Edge Impulse announced its new object detection algorithm, dubbed Faster Objects, More Objects (FOMO), targeting extremely power and memory constrained computer vision applications.
Some quotes from their blog:
FOMO is a ground-breaking algorithm that brings real-time object detection, tracking and counting to microcontrollers for the first time. FOMO is 30x faster than MobileNet SSD and runs in <200K of RAM. To give you an idea, we have seen results around 30 fps on the Arduino Nicla Vision (Cortex-M7 MCU) using 245K RAM.
Since object detection models are making a more complex decision than object classification models they are often larger (in parameters) and require more data to train. This is why we hardly see any of these models running on microcontrollers.

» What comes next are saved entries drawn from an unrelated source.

BaCaMn$_{2}$Bi$_{4}$ in P4mm, No. 99, -2% (100) biaxial strain by PBEsol (remark: not the ground state) => spin polarisation near the Fermi level -12.47 %, largest spin moment on one atom 3.601 μB, energy relative to the unstrained cell 4.989 meV/atom, mean in-plane stress, positive in tension -1.371 GPa
Ag$_{6}$MnO$_{4}$ in P6$_{3}$mc, No. 186, lattice fixed to that of Na$_{6}$MnO$_{4}$ by PBEsol => spin polarisation near the Fermi level 4.70 %, largest spin moment on one atom 1.484 μB
CuFe7C2 in P4/mmm by LDA => spin polarisation near the Fermi level -24.47 %, largest spin moment on one atom 2.950 μB
CoSb$_{2}$Te$_{4}$, two-dimensional crystal, biaxially strained in plane by +0.75% by PBE => spin polarisation near the Fermi level 66.62 %, largest spin moment on one atom 0.931 μB, energy relative to the unstrained cell 0.852 meV/atom, mean in-plane stress, positive in tension 0.841 N/m
Sr$_{3}$Ru$_{2}$SnO$_{9}$ in P4/mmm, No. 123, -1% (110) biaxial strain by PBE => spin polarisation near the Fermi level -18.06 %, largest spin moment on one atom 1.401 μB, energy relative to the unstrained cell 2.636 meV/atom, mean in-plane stress, positive in tension -3.048 GPa
CrWN$_{2}$ in P-6m2, No. 187 by PBEsol (remark: doubtful) => spin polarisation near the Fermi level 16.23 %, largest spin moment on one atom 0.471 μB, energy relative to the P-62m order 52.53 meV/atom
HfVO$_{4}$ in Pmn2$_{1}$, No. 31 by PBEsol (remark: doubtful: differences from other cells or methods may come from unequal k-meshes, smearings or other settings) => spin polarisation near the Fermi level 93.98 %
Ba$_{2}$PrSbO$_{6}$ in Fm-3m, No. 225, +2.4% equibiaxial strain in (110), other strain components zero by PBEsol => spin polarisation near the Fermi level 100 %, largest spin moment on one atom 1.808 μB, energy relative to the unstrained cell 15.31 meV/atom, mean in-plane stress, positive in tension 6.434 GPa
WTi$_{3}$O$_{8}$ in C2/m, No. 12 by TPSS (remark: doubtful: the result may owe much to the strain of another method's geometry) => spin polarisation near the Fermi level 26.78 %, largest spin moment on one atom 0.583 μB
NbCrN$_{2}$ in P-6m2, No. 187 by PBE (remark: doubtful) => spin polarisation near the Fermi level 72.93 %
Sr$_{2}$ScReO$_{6}$ in Fm-3m, No. 225, +2.25% equibiaxial strain in (001), other strain components zero by PBEsol (remark: doubtful) => spin polarisation near the Fermi level 27.40 %, largest spin moment on one atom 0.550 μB
VMoS$_{2}$Se$_{2}$ in P3m1, No. 156, +1.5% (0001) biaxial strain by PBE+D3(BJ) => spin polarisation near the Fermi level -48.66 %, largest spin moment on one atom 0.728 μB, energy relative to the unstrained cell 5.388 meV/atom, mean in-plane stress, positive in tension 3.247 GPa
Bi$_{2}$RuFeO$_{6}$ in R3, No. 146, +1% (0001) biaxial strain by PBE => spin polarisation near the Fermi level 27.49 %, largest spin moment on one atom 3.571 μB
Li$_{4}$MnCo$_{3}$O$_{8}$ in R-3m, No. 166 by PBE (remark: doubtful: the average over energy may be far from the value at the Fermi level itself, and can even change the other way) => spin polarisation near the Fermi level -74.16 %
CrMoO$_{6}$ in P4/mmm, No. 123, lattice fixed to that of WMoO$_{6}$ by PBE (remark: doubtful) => spin polarisation near the Fermi level -49.26 %
TiCo in Pm-3m, No. 221, -4.5% equibiaxial strain in (001), other strain components zero by PBEsol (remark: not the ground state; doubtful) => spin polarisation near the Fermi level 5.12 %, largest spin moment on one atom 0.280 μB
MnHfPTe$_{2}$, two-dimensional crystal by RPBE (remark: doubtful) => spin polarisation near the Fermi level 4.42 %
CuCoAl2 in P4/mmm, on the lattice of TiCoAl2 by PBE (remark: doubtful) => spin polarisation near the Fermi level -2.08 %, largest spin moment on one atom 0.242 μB
Sr2ZrRuO6 in P4/mmm, at 4 GPa by RPBE => spin polarisation near the Fermi level -39.13 %
Sb$_{2}$TaMoO$_{8}$ in I-4, No. 82 by AM05 (remark: doubtful: the average over energy may be far from the value at the Fermi level itself, and can even change the other way) => spin polarisation near the Fermi level 37.84 %
Mo$_{3}$Cr$_{3}$Pb$_{2}$ in R32, No. 155 by PBEsol => spin polarisation near the Fermi level 22.93 %
HfTi$_{2}$VO$_{8}$ in Pmmm, No. 47, uniaxially strained by +2% along [001], zero transverse strain by PBE => spin polarisation near the Fermi level 90.82 %, largest spin moment on one atom 1.004 μB, energy relative to the unstrained cell 5.328 meV/atom, uniaxial stress, positive in tension 7.769 GPa
Ir3PdFe3 in R3 by PBEsol => spin polarisation near the Fermi level -8.13 %, largest spin moment on one atom 2.645 μB
VSiC$_{2}$ in P-4m2, No. 115 by r²SCAN (remark: doubtful) => spin polarisation near the Fermi level 96.65 %
YBaCuFeO$_{5}$ in P4mm, No. 99, -1.5% (001) biaxial strain by PBEsol (remark: doubtful) => spin polarisation near the Fermi level -24.07 %
Y$_{2}$MnAlO$_{6}$ in P4/mmm, No. 123 by LDA => spin polarisation near the Fermi level -79.99 %
Ba$_{2}$VRuO$_{6}$ in P4/mmm, No. 123, applied [100]–[001] shear of +1.2% by r²SCAN (remark: doubtful) => spin polarisation near the Fermi level 2.99 %
HfNi$_{5}$ in F-43m, No. 216, uniaxial [110] strain of +3% by PBE (remark: doubtful) => spin polarisation near the Fermi level -17.10 %, largest spin moment on one atom 0.203 μB
Ba2SnRuO6 in P4/mmm by PBE => spin polarisation near the Fermi level -21.38 %
La$_{2}$ZnVO$_{6}$ in P4/mmm, No. 123 by PBEsol => spin polarisation near the Fermi level 74.29 %, largest spin moment on one atom 0.770 μB
WReS$_{4}$ in P-6m2, No. 187, under 1 GPa by rVV10 => spin polarisation near the Fermi level 21.17 %, largest spin moment on one atom 0.332 μB
Ni$_{2}$SeTe in P-3m1, No. 164, lattice fixed to that of Cr$_{2}$SeTe by PW91 => spin polarisation near the Fermi level -4.74 %, largest spin moment on one atom 0.857 μB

The FOMO model provides a variant in between; a simplified version of object detection that is suitable for many use cases where the position of the objects in the image is needed but when a large or complex model cannot be used due to resource constraints on the device.
It's nice to see they are up-front about the limitations of their method:
Works better if the objects have a similar size
FOMO can be thought of as object detection where the bounding boxes are all square and, with the default configuration, 1/8th of the resolution of the input. This means it operates best when the objects are all of a similar size. For many use cases, for example, those with a fixed location of the camera, it isn't a problem.
Objects shouldn’t be too close to each other.
If your classes are “screw,” “nail,” “bolt,” each cell (or grid) will be either “screw,” “nail,” “bolt,” and "background.” It's thus not possible to detect distinct objects where their centroids occupy the same cell in the output. It is possible, though, to increase the resolution of the image (or to decrease the heat map factor) to reduce this limitation.
They shows various demo applications such as object detection, counting and tracking.